About 1,400 people died in the disaster, said Louis Intres, a retired history professor from Arkansas State University.

“We know over 2,200 were aboard the steamboat,” Intres said.

By comparison, about 1,500 people died on the Titanic, a British ocean liner that sank in the North Atlantic Ocean in 1912.

Intres said the Sultana was about 1/14th the size of the Titanic.

Until the early 1900s, part of the jack staff of the Sultana could still be seen jutting out of the mud where the ship sank, said John Fogleman, who is president of the Sultana Historical Preservation Society.

Now, the ship’s remains are 37 feet under a soybean field, Intres said.

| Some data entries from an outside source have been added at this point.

DFT results

With r2SCAN+SOC, we obtain for electrons in GeF2 [Pnma] a thermopower S with 1e+18 carriers/cm³ at 300 K of -558 μV K⁻¹, a thermopower S with 1e+19 carriers/cm³ at 300 K of -361 μV K⁻¹, a thermopower S with 1e+20 carriers/cm³ at 300 K of -175 μV K⁻¹ and a thermopower S with 1e+21 carriers/cm³ at 300 K of -49 μV K⁻¹. Calculations on calcium iridium oxide (Ca3IrO6) [P2_1/c, #14] (at 300 K) with r2SCAN meta-GGA yield a third-order anharmonic force in classically sampled thermal configurations as a percent of the harmonic force of 16, a four-phonon scattering as a percentage of all scattering of heat-carrying phonons of 17 and a percentage of κ_lat carried by phonon coherences of 17. With HSE06 hybrid DFT, we obtain for Li3LaBi2 [P-3m1] a high-frequency relative permittivity of 14.6, a refractive index (RI) of 3.82, a linear birefringence of 0.027, a reflectivity below the band gap of 0.342 and a clamped-ion polarisability of 28.9 Å³ per formula unit. Calculations on IrAsSe [Pca2_1, #29] with r2SCAN meta-GGA yield a specific heat at constant volume at 298 K of 0.199 J/(g K). With r2SCAN meta-GGA, we obtain for calcium bismuth vanadium oxide (Ca2BiVO6) [Cmc2_1, #36] (at 300 K) a phonon frequency below which 50% of the heat is carried for a grain size of 100 nm of 49 cm-1 and a phonon frequency below which 90% of the heat is carried for a grain size of 100 nm of 370 cm-1. Calculations on TeSe5 [C2, #5] with r2SCAN+rVV10 and r2SCAN yield an electron Fröhlich parameter α_e of 0.162, an electron-polaron binding energy E_b of 2.5 meV, a polaron effective mass m*_p (electron) of 0.18 m₀ and an effective LO phonon energy ħω_LO of 15 meV. Calculations on manganese iron niobium oxide (Mn2FeNbO6) [R3, #146] with r2SCAN+U yield a magnetic moment of 0.00 μB/atom. Calculations on Yb2Ba3O5Cl2 [I4/mmm, #139] with HSE06 hybrid DFT yield a high-frequency relative permittivity of 3.53, a refractive index (RI) of 1.88, a linear birefringence of 0.013, a reflectivity below the band gap of 0.093 and a clamped-ion polarisability of 25.8 Å³ per formula unit. Calculations on Hf2FePtSb2 [I-42d] (at 300 K) with r2SCAN meta-GGA yield a phonon frequency at which cumulative κ_lat reaches 50% of the total of 56 cm-1 and a phonon frequency at which cumulative κ_lat reaches 90% of the total of 125 cm-1. Calculations on barium molybdenum oxide (BaMo3O10) [P2_1/c, #14] with r2SCAN meta-GGA yield a powder SHG coefficient of 0.00 pm/V and a largest nonlinear optical coefficient d with fundamental and second harmonic polarised in the same direction of 0.00 pm/V. With r2SCAN meta-GGA, we obtain for Ca3C3Se [P-6m2, #187] an electron Fröhlich parameter α_e of 3.02, an electron-polaron binding energy E_b of 122 meV, a polaron effective mass m*_p (electron) of 2.8 m₀, a hole Fröhlich coupling constant of 2.14, a binding energy of the hole polaron of 84 meV and an effective mass of the hole polaron of 1.2 m₀. With r2SCAN+rVV10, we obtain for sodium manganese telluride (Na2MnTe2) [Ibam, #72] a per-axis rms displacement of Na atoms from equilibrium at 298 K of 0.177 angstrom, a per-axis rms displacement of Mn atoms from equilibrium at 298 K of 0.132 angstrom and a per-axis rms displacement of Te atoms from equilibrium at 298 K of 0.142 angstrom. With r2SCAN meta-GGA, we obtain for tantalum germanide (TaGe) [P2_13, #198] a per-axis rms displacement of Ta atoms from equilibrium at 298 K of 0.058 angstrom and a per-axis rms displacement of Ge atoms from equilibrium at 298 K of 0.068 angstrom. Calculations on barium yttrium oxide (BaY2O4) [Cmcm, #63] (at 600 K) with r2SCAN meta-GGA yield a lattice thermal conductivity κ_L of 3.5 W/m-K, an isotopically pure lattice thermal conductivity of 3.5 W/m-K, a polycrystalline lattice thermal conductivity (100 nm grain size) of 2.8 W/m-K, a phonon thermal diffusivity of 1.4 mm²/s, a heat capacity at constant volume (C_v) of 2.51 MJ/(m³ K) and a C_v-weighted anharmonic phonon linewidth as % of frequency of 4.9. Calculations on barium platinum oxide (BaPtO3) [P6_3mc, #186] with r2SCAN meta-GGA yield a largest thickness-shear coupling k² of 9.3 %, a maximum effective transverse piezoelectric stress constant of a clamped thin film of 0.81 C m⁻² and a highest piezoelectric harvester figure of merit of 4.4 GPa. With r2SCAN meta-GGA, we obtain for ZrNiAl-type RuHfP a per-axis rms displacement of Hf atoms from equilibrium at 0 K of 0.030 angstrom, a per-axis rms displacement of Ru atoms from equilibrium at 0 K of 0.036 angstrom and a per-axis rms displacement of P atoms from equilibrium at 0 K of 0.044 angstrom.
* Y6NbSe12 in R-3: DFT-r2SCAN energy of formation -1.78 eV per atom
* silver bismuth telluride (AgBiTe$_2$) in I-42d, no. 122: DFT-HSE06 calculated smallest direct gap 1.377 eV [measured: AgBiTe2 (rocksalt (B1), Fm-3m): band gap 0.3 eV]
* cesium silver bismuth chloride (Cs$_2$AgBiCl$_6$) in P4/mmm, no. 123, P4/mmm order with 67% unlike pairs: DFT-HSE06 calculated band gap 1.35 eV [measured: Cs2AgBiCl6 (elpasolite (double perovskite), Fm-3m): band gap 2.77 eV (powder, indirect)]
* Al1 H6 Li1 Tl2 in Fm-3m, no. 225: DFT (LDA) extinction coefficient at 193 nm 2.184
* Au1 W3 in Pm-3n, no. 223, -0.8% uniaxial strain along [111]: DFT-PBEsol (remark: doubtful) density of states within about 0.2 eV of the Fermi level 0.620 states/eV per atom
* Co1 Mg1 Sc2 in P4/mmm, no. 123: DFT-PBEsol density of states within about 0.2 eV of the Fermi level 0.737 states/eV per atom, mean Fermi velocity 3.493 10⁵ m/s, spin polarisation near the Fermi level -1.80 %, largest spin moment on one atom 0.542 μB
* Ni2 Pt6 Ta1 in C2/m, no. 12: EAM (force field) lowest optical phonon at the zone centre (negative if imaginary) 61.48 cm⁻¹
* As1 La1 S4 in I4$_1$/a, no. 88: TASK mean electron mass 0.58 electron masses
* Ag1 Mn1 Se4 Sn1 Zn1 in C2, no. 5, spins up-up-down: DFT-PBEsol density of states within about 0.4 eV of the Fermi level 0.287 states/eV per atom, spin polarisation near the Fermi level 0.12 %, largest spin moment on one atom 3.837 μB, energy relative to the parallel start 73.73 meV per Mn atom
* anticotunnite magnesium silicide, -1.6% uniaxial strain along [001]: BEEF-vdW volume 19.5 Å³ per atom [measured: unstrained Mg2Si (Fm-3m): volume 21.22 Å³/atom (diffraction)]
* Mg2 Te3 Zn1 in Immm, no. 71: DFT (LDA) calculated band gap 0.00 eV
* Au1 Co2 Sn1 in P4/mmm, no. 123, -1% biaxial strain in the (100) plane: PET-OMat-S (machine-learned potential) energy relative to the unstrained cell 2.228 meV/atom, mean in-plane stress, positive in tension -2.513 GPa
* F6 Fe1 K1 in R-3, no. 148: vdW-DF-cx largest spin moment on one atom 2.287 μB
* lead thiosilicate (Pb$_2$SiS$_4$) in Ama2, no. 40: DFT-PBEsol mean electron mass 0.83 electron masses
* Hf5 Zn3 in P4/mmm, no. 123, -3% biaxial strain in the (001) plane, other dimensions held: DFT-r2SCAN (remark: doubtful: the k-mesh, or the interpolation on it, may be too coarse) density of states within about 0.2 eV of the Fermi level 0.547 states/eV per atom
* In2NBi in P4/nmm, on the lattice of La2NBi: DFT-r2SCAN density of states within about 0.2 eV of the Fermi level 0.623 states/eV per atom
* Co2 Ge2 Ni1 in P4/mbm, no. 127, at 5 GPa: DFT-PBEsol density of states within about 0.2 eV of the Fermi level 0.678 states/eV per atom
* MoPd5 in P-62m: DFT-r2SCAN density of states within about 0.2 eV of the Fermi level 0.936 states/eV per atom, shear modulus (Hill average) 55.74 GPa, Young's modulus (Hill average) 153.9 GPa, elastic constant C11 311.8 GPa, elastic constant C12 175.1 GPa, elastic constant C13 146.0 GPa
* phosphoryl bromide (POBr$_3$) in Pmn2$_1$, no. 31: r²SCAN+D3(BJ) mean electron mass 1.42 electron masses
* Ba2 O8 Sn1 Ti2 in C2/m, no. 12: r²SCAN+rVV10 energy of formation -3.02 eV per atom
* MgSnF6 in R-3: DFT-HSE06 bulk modulus 17 GPa
* C6H6In2F2Se4 in P-1, at 1 GPa: HSE06+D3 (remark: doubtful) hole mass (harmonic mean over directions) 2.563 m_e
* MgCu2SiS2TeSe in Cm, Cm order with 67% unlike pairs: DFT-HSE06 calculated band gap 2.00 eV
* Pd4Ag5 in Immm, +3% biaxial strain in the (100) plane: DFT-HSE06 calculated band gap 0.00 eV
* Pb3CdS2Se2 in R3m, -2.25% biaxial strain in the (11-20) plane: vdW-DF-cx volume 25.6 Å³ per atom
* Mn2Al in I4/mmm, -1% biaxial strain in the (110) plane: WC density of states within about 0.2 eV of the Fermi level 0.929 states/eV per atom, mean Fermi velocity 2.183 10⁵ m/s
* Co1 Pd1 in P4/mmm, no. 123: PET-OMat-S (machine-learned potential) lowest optical phonon at the zone centre (negative if imaginary) 157.5 cm⁻¹
* Al8N2P4SbAs in Amm2, -0.75% uniaxial strain along [001]: DFT-PBEsol volume 18.3 Å³ per atom
* C$_{12}$H$_{12}$CrO$_6$ in R3, no. 146, at 1 GPa: r²SCAN+D3(BJ) (remark: without LO-TO splitting) top optical phonon 3312 cm⁻¹
* alpha-Sr$_2$VO$_4$ in I4/mmm, no. 139, -1.5% biaxial strain in the (100) plane: MACE-MPA-0 (machine-learned potential) energy relative to the unstrained cell 3.557 meV/atom, mean in-plane stress, positive in tension -2.809 GPa
* Co1 Pt1 Si2 W2 in R-3m, no. 166: MACE-MPA-0 (machine-learned potential) (remark: doubtful: it relaxed to a cell whose proportions differ from the given one's by over 8%; without LO-TO splitting) top optical phonon 302 cm⁻¹
* As2 Ni1 Sr1 W1 in I-4m2, no. 119: DFT (LDA) energy of formation -0.47 eV per atom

Fogleman said the museum, which opened in 2015, needs more space. Plans are to move it into a 17,000-square-foot school gymnasium that was built in 1938.

The Marion School District will have a new gymnasium finished in about a year, said Fogleman. Until then, the district is still using the old gym. The city of Marion has acquired the old gym and will lease it to the nonprofit Sultana Historical Preservation Society, said Intres, the former president of the Historical Society, who now serves as the museum’s project director. The Society will pay for renovation and preservation of the building.

Fogleman said the Preservation Society is trying to raise $7.5 million. Of that amount, $4.5 million to $5 million will be spent on restoration and construction, including building an addition onto the old gym. Fogleman said he hopes about $3 million can be set aside as an endowment to operate the museum.

The Marion Advertising and Promotion Commission has pledged $500,000 for the new museum. And the Preservation Society’s eight-member board has pledged just over $150,000.

Fogleman said the board will take possession of the gymnasium when it raises $3 million that will go toward construction.

“We didn’t want to make changes to the gym until we knew we had the money to make this a first-class museum,” he said.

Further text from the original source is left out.